▶ Task objective:
Which lines below fall between the one containing "crystal & symmetry" and the one containing "zinc-blende ZnO &"? Repeat them exactly, counting both of those lines, and add nothing else.

*****

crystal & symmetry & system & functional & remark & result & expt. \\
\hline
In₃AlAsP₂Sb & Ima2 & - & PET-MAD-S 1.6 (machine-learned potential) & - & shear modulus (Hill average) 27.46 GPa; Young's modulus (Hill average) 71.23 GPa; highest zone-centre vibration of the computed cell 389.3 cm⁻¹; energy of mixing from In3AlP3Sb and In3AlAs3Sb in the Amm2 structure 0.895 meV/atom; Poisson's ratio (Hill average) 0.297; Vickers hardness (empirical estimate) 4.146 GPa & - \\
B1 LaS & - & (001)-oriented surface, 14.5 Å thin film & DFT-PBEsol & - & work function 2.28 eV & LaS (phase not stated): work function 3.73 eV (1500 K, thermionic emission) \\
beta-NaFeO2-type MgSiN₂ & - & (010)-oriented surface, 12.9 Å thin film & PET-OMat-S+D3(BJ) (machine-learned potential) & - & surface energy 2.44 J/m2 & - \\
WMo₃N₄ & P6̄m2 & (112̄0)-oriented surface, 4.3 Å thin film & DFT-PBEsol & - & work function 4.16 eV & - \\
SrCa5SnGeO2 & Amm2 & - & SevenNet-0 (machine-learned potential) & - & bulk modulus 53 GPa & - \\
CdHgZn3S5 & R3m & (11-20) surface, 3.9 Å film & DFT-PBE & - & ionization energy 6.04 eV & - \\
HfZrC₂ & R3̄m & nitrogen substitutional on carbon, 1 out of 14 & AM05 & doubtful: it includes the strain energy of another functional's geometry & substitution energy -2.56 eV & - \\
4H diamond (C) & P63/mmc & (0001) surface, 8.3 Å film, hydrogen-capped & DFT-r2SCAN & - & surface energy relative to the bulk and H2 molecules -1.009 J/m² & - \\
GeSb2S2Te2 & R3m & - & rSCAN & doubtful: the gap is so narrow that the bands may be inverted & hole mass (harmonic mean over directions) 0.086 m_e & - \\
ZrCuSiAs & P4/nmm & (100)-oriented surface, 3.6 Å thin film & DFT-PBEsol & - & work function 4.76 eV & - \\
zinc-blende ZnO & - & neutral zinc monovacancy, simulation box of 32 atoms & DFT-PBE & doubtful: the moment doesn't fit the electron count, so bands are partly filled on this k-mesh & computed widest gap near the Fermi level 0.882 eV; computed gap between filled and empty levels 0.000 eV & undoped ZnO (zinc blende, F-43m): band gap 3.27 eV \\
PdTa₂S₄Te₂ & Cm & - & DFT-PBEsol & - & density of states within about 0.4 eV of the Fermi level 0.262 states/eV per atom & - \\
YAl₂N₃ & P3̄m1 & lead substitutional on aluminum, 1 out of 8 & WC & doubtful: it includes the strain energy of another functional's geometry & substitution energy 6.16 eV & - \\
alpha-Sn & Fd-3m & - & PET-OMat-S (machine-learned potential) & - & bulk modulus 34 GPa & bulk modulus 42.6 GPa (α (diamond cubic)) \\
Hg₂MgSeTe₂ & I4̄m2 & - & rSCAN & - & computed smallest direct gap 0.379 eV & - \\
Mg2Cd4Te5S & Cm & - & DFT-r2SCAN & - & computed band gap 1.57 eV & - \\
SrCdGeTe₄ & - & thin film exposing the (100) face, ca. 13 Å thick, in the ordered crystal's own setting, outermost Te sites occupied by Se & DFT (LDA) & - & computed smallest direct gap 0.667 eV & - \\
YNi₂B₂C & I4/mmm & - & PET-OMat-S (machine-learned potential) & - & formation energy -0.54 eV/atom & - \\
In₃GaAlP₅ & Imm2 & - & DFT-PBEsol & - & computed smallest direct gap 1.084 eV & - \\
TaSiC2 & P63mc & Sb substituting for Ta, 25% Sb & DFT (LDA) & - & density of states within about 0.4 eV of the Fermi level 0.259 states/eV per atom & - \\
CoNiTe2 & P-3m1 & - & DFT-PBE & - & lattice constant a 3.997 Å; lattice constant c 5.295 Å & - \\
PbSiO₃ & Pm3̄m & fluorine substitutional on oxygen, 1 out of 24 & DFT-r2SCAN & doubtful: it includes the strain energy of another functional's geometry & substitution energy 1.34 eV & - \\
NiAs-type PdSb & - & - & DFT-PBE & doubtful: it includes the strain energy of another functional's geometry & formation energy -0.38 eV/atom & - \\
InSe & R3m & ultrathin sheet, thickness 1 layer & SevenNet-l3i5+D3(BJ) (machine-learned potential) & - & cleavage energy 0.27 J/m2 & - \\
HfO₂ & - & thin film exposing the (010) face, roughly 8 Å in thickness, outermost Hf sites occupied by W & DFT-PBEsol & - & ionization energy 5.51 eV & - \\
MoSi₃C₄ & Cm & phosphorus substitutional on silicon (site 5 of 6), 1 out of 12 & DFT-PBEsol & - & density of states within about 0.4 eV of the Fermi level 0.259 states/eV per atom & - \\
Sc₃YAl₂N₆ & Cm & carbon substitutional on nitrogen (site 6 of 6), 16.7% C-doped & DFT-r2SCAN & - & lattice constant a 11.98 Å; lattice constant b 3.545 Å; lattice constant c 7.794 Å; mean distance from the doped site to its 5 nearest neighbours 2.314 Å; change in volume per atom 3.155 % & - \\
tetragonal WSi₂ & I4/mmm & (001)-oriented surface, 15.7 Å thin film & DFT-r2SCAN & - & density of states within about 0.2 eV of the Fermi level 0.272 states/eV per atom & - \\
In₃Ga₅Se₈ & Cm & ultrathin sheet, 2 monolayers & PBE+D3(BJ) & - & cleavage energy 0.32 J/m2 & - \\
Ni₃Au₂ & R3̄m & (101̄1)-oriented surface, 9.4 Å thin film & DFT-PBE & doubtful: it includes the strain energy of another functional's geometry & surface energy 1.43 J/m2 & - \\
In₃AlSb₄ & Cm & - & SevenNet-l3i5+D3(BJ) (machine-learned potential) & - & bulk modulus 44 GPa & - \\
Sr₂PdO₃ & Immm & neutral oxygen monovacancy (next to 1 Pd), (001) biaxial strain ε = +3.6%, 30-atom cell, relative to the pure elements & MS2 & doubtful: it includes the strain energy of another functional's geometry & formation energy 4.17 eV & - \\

*****

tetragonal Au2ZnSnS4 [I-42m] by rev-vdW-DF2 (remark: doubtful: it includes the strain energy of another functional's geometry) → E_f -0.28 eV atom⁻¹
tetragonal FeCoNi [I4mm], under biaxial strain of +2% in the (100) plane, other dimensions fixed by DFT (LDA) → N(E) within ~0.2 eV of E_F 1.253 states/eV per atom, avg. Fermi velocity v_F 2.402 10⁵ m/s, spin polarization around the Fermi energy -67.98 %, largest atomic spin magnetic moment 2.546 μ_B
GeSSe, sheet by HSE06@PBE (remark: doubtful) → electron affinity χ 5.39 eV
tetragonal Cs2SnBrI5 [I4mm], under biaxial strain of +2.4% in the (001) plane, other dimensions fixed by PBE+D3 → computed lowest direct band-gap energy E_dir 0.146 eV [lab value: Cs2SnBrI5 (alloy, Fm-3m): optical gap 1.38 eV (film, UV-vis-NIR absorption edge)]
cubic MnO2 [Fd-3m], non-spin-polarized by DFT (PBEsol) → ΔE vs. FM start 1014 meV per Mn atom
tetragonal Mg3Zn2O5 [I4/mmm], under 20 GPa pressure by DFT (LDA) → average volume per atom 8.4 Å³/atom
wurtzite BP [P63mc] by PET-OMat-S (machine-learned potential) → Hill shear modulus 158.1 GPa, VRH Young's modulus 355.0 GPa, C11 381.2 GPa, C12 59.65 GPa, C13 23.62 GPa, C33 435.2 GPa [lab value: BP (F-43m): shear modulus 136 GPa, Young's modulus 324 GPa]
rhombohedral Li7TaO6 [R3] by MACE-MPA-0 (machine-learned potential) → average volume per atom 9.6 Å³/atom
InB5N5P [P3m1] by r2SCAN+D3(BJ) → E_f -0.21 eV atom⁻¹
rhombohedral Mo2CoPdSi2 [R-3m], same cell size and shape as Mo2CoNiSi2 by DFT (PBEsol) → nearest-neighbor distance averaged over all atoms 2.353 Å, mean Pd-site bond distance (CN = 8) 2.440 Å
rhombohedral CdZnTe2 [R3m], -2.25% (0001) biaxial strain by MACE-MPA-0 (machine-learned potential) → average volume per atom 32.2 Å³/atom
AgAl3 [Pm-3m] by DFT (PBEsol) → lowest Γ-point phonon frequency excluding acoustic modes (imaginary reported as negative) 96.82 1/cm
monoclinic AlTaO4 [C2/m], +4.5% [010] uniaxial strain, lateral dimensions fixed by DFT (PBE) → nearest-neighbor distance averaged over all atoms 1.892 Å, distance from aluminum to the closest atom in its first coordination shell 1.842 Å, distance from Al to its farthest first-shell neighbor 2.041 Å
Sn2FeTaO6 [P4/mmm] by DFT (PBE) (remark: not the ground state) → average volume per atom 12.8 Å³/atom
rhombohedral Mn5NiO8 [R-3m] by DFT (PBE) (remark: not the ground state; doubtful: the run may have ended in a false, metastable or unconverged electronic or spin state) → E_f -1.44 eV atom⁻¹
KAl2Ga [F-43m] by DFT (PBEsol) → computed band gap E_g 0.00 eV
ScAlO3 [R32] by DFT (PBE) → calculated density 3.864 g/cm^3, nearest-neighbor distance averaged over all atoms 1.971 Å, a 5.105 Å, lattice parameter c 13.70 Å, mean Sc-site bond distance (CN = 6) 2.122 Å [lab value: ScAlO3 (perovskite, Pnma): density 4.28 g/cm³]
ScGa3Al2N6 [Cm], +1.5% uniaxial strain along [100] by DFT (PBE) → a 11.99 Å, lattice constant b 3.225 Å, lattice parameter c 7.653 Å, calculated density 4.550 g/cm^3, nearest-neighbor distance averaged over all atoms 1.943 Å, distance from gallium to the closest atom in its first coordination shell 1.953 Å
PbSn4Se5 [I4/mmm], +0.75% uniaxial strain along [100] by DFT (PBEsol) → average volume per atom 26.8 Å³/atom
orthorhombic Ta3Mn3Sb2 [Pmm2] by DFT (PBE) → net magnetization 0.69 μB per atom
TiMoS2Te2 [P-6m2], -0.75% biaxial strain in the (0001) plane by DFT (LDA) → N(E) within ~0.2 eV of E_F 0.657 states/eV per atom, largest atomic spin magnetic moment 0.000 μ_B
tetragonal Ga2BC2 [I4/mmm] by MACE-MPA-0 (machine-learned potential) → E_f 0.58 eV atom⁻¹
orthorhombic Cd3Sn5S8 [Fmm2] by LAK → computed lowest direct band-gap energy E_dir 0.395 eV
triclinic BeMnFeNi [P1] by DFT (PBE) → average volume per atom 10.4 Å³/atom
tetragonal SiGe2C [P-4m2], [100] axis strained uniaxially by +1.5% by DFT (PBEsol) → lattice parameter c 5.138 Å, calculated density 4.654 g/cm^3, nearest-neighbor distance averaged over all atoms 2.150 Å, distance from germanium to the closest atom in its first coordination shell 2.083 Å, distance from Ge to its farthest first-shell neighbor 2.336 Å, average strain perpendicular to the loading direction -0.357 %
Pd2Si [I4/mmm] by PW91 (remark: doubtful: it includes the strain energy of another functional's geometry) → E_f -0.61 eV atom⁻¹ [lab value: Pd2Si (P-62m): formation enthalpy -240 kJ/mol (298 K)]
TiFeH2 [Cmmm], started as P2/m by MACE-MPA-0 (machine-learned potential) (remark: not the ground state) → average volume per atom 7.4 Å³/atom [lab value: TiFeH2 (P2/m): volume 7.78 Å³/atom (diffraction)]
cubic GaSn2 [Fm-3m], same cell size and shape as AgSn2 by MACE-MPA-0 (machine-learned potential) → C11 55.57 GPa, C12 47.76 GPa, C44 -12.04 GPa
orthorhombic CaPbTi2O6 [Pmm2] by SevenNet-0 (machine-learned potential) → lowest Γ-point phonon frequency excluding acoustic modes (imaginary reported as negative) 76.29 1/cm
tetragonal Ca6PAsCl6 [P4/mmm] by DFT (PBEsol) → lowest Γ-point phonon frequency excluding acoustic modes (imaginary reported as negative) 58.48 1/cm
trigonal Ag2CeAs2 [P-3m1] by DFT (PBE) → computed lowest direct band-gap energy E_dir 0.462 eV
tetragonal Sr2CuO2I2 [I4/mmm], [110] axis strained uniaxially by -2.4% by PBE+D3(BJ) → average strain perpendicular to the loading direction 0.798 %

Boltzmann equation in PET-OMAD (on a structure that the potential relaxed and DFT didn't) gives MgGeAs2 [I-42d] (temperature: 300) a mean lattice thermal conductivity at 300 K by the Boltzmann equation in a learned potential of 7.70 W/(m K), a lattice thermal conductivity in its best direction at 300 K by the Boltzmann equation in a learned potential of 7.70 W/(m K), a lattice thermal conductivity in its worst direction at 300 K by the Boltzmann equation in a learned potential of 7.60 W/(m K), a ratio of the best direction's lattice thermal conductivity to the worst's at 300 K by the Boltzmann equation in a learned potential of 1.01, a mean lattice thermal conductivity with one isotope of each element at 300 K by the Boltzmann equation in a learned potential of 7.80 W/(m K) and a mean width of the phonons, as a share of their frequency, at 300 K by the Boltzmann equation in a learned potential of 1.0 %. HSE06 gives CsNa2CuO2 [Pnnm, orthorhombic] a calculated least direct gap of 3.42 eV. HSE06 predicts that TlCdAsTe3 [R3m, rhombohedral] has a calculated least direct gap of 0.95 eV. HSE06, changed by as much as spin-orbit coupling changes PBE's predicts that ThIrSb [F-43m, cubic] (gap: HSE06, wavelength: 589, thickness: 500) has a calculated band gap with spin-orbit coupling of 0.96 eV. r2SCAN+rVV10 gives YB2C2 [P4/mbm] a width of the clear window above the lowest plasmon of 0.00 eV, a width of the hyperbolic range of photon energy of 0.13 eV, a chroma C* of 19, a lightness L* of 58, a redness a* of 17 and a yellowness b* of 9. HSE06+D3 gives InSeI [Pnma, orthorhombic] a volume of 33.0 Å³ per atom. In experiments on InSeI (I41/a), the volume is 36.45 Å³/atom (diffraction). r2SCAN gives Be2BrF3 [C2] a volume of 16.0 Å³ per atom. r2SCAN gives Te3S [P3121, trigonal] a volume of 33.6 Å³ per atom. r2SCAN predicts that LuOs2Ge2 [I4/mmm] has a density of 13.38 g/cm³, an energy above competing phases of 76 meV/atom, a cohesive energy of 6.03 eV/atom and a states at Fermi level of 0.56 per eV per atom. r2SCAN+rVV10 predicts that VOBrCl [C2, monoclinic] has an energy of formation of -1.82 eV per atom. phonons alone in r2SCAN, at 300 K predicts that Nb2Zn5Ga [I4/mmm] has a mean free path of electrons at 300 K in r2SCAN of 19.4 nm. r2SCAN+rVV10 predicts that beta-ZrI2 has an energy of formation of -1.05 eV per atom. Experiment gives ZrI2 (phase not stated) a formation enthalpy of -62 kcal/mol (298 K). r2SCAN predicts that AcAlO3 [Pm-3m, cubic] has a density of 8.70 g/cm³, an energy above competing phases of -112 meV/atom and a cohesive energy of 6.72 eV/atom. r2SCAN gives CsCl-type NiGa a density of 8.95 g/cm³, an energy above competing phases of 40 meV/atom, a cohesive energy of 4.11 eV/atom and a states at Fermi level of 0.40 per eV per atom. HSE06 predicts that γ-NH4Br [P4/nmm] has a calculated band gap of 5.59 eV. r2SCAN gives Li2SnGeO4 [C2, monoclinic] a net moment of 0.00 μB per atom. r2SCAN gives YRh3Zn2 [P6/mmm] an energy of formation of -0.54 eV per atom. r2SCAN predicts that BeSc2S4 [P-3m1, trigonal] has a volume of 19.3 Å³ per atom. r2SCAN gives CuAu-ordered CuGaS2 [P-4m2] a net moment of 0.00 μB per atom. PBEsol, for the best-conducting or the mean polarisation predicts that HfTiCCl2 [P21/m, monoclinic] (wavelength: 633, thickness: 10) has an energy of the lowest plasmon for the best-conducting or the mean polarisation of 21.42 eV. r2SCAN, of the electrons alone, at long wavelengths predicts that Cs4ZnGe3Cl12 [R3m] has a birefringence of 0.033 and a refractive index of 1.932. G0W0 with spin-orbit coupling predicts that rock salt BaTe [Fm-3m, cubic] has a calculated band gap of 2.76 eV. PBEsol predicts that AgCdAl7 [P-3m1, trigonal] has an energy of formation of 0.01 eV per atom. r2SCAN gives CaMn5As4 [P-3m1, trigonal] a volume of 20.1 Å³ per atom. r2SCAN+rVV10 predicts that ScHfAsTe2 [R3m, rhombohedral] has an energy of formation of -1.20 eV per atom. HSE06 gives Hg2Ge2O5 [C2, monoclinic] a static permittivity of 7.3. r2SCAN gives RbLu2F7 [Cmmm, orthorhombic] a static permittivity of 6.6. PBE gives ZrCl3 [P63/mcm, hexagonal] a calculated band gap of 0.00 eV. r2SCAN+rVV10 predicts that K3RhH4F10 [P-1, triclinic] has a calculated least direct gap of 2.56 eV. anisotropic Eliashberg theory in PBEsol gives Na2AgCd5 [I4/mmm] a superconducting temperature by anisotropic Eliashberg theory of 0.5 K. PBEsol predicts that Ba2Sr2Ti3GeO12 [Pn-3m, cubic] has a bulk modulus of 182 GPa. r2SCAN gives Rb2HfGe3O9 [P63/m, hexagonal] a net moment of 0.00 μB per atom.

*****

▶ Result for this task:
crystal & symmetry & system & functional & remark & result & expt. \\
\hline
In₃AlAsP₂Sb & Ima2 & - & PET-MAD-S 1.6 (machine-learned potential) & - & shear modulus (Hill average) 27.46 GPa; Young's modulus (Hill average) 71.23 GPa; highest zone-centre vibration of the computed cell 389.3 cm⁻¹; energy of mixing from In3AlP3Sb and In3AlAs3Sb in the Amm2 structure 0.895 meV/atom; Poisson's ratio (Hill average) 0.297; Vickers hardness (empirical estimate) 4.146 GPa & - \\
B1 LaS & - & (001)-oriented surface, 14.5 Å thin film & DFT-PBEsol & - & work function 2.28 eV & LaS (phase not stated): work function 3.73 eV (1500 K, thermionic emission) \\
beta-NaFeO2-type MgSiN₂ & - & (010)-oriented surface, 12.9 Å thin film & PET-OMat-S+D3(BJ) (machine-learned potential) & - & surface energy 2.44 J/m2 & - \\
WMo₃N₄ & P6̄m2 & (112̄0)-oriented surface, 4.3 Å thin film & DFT-PBEsol & - & work function 4.16 eV & - \\
SrCa5SnGeO2 & Amm2 & - & SevenNet-0 (machine-learned potential) & - & bulk modulus 53 GPa & - \\
CdHgZn3S5 & R3m & (11-20) surface, 3.9 Å film & DFT-PBE & - & ionization energy 6.04 eV & - \\
HfZrC₂ & R3̄m & nitrogen substitutional on carbon, 1 out of 14 & AM05 & doubtful: it includes the strain energy of another functional's geometry & substitution energy -2.56 eV & - \\
4H diamond (C) & P63/mmc & (0001) surface, 8.3 Å film, hydrogen-capped & DFT-r2SCAN & - & surface energy relative to the bulk and H2 molecules -1.009 J/m² & - \\
GeSb2S2Te2 & R3m & - & rSCAN & doubtful: the gap is so narrow that the bands may be inverted & hole mass (harmonic mean over directions) 0.086 m_e & - \\
ZrCuSiAs & P4/nmm & (100)-oriented surface, 3.6 Å thin film & DFT-PBEsol & - & work function 4.76 eV & - \\
zinc-blende ZnO & - & neutral zinc monovacancy, simulation box of 32 atoms & DFT-PBE & doubtful: the moment doesn't fit the electron count, so bands are partly filled on this k-mesh & computed widest gap near the Fermi level 0.882 eV; computed gap between filled and empty levels 0.000 eV & undoped ZnO (zinc blende, F-43m): band gap 3.27 eV \\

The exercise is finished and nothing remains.